U2 Is Still U2, Even When Using The Tools Of The Techno Trade

By Jim Sullivan, Boston Globe Staff

"Discotheque," the advance single from U2's "Pop" album (out Tuesday on Island records), is something of a tantalizing tease, with its oozing hedonism, its dizzy disorientation and clattering electronic rhythms. The video has the four Irishmen dolled up as ersatz Village People. Is U2 - singer Bono, guitarist the Edge, bassist Adam Clayton, drummer Larry Mullen Jr. - continuing with the pseudo-Elvis, faux-glitz approach from their Zoo TV tour, in effect, deciding that they're eager to pay the price - willful irony - for their younger passions? Are they issuing a challenge to the denizens of the dance floor, the highly charged 120-beat-per-minute Wizards of Oz who rule the chemically inflected world of techno or electronica?

Well, no. For all the murmurings and mutterings about U2's immersion in the world of techno - and, yes, U2 is using the tools of that trade here with co-producers Flood and Howie B. - U2 remains identifiable as U2, and this work might also be titled "Conversations With God." As with Prince, it's been a thread that's been woven through much of the group's work since they were teenagers in 1980, and it remains so here.

U2's ideas do come near the realm of traditional Christian rock - Bono bemoans Jesus's dive into show biz (come to think of it, probably the same way old U2 fans might) - and it closes with "Wake Up Dead Man," Bono's rousing plea for Jesus's help because he's alone in this, uh, messed-up world. (It wasn't Jesus who dove into show biz, actually, in "If God Will Send His Angels"; it was those fundamentalist hawkers using TV Jesus.) In "Mofo," Bono's "looking for a place to save my soul...looking for to fill the GOD-shaped hole." "Mofo," a tense, pulsing song, has Bono looking down from the mountain he once looked up at. "Boy," their first album, is all about the bridge from boyhood to manhood. Here, at manhood, Bono asks, "Mother, am I still your son?" The song also has a nice twist on the Tubes' "White Punks On Dope" with a "white dopes on punk" line.

Make no mistake, though: This is a serious record - more art than rock, more meandering and moody than exhilarating and defiant, more intimate than broad-based. In this it's much like "Zooropa" or the Passengers album they recorded with longtime (but not here) producer Brian Eno. It certainly doesn't sound like stadium rock, and those are the venues the band will be playing this summer, reportedly opening up shows with a string from "Pop." U2 has long been about finding new language, struggling to maintain integrity in the face of superstardom that borders on worship.

On "Pop," U2 finds itself asking us to look for meaning, be it love or faith, amid the chaos and media onslaught of the modern age. "Last Night on Earth," with its urgent "You got to give it away" refrain, is about living each day as if it might be your last. Not as Pink Floyd once put it - "shorter of breath and one day closer to death" - but with a sense of purpose and community.

The lyrical content is often at odds with the dark-tinged musical content, which creates, mostly, agreeable tension. Bono's the voice, but the Edge is the sonic master, his guitar style ever expanding beyond the chiming riffs of yore. There are nods to U2's anthemic rock past here, especially in "Do You Feel Loved" and "Gone." But there's a lot here that is watery, and nearly everything moves at a midtempo drift, with techno beats, Clayton's ominous bass lines, and Edge's scrapings and scrawlings adding detail.

**WHAT IS REQUIRED:** According to the review of U2's "Pop", which song closes the album?

**SUPPLIED DATA:**

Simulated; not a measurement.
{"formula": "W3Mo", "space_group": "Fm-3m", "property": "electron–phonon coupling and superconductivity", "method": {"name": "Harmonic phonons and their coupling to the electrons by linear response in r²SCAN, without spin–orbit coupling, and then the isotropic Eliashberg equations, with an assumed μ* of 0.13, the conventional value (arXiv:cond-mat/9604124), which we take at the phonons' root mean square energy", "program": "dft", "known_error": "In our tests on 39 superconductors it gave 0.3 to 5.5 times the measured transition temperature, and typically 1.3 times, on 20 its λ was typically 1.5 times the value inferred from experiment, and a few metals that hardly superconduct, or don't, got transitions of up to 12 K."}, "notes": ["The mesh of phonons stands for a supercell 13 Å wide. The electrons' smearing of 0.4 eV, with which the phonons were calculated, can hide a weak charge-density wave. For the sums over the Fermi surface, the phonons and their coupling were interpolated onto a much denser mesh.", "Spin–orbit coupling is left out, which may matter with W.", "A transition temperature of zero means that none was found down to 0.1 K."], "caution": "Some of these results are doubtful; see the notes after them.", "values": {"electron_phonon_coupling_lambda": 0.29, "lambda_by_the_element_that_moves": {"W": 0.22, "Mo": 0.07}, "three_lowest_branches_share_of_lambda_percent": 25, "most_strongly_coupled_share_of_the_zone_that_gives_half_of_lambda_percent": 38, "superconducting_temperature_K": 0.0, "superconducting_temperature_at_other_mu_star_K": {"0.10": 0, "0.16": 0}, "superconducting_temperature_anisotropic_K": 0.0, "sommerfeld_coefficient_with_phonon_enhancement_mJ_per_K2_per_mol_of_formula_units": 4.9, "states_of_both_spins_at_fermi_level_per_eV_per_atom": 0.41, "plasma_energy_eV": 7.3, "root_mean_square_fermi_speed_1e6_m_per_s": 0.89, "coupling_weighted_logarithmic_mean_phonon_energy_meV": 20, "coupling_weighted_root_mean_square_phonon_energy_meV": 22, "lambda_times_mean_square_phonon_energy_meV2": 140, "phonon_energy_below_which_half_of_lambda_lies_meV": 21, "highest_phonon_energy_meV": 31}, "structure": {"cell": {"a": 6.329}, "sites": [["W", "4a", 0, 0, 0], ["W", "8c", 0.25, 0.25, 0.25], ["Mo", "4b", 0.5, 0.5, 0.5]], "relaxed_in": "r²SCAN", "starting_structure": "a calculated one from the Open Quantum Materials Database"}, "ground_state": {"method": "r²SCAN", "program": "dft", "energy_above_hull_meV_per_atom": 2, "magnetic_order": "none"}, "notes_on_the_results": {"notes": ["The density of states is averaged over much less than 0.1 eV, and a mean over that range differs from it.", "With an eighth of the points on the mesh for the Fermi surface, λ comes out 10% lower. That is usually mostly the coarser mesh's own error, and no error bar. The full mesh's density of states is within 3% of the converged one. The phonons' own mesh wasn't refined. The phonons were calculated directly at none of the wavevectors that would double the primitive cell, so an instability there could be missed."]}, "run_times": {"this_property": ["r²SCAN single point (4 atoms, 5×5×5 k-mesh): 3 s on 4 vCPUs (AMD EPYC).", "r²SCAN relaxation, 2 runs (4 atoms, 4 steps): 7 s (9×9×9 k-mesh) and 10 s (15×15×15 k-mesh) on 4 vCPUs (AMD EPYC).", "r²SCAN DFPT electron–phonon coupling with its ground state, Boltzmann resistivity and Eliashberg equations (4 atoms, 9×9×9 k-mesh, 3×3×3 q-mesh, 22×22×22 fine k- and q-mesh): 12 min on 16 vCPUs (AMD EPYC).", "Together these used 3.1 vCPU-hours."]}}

**FINISHED EXERCISE:** "Wake Up Dead Man"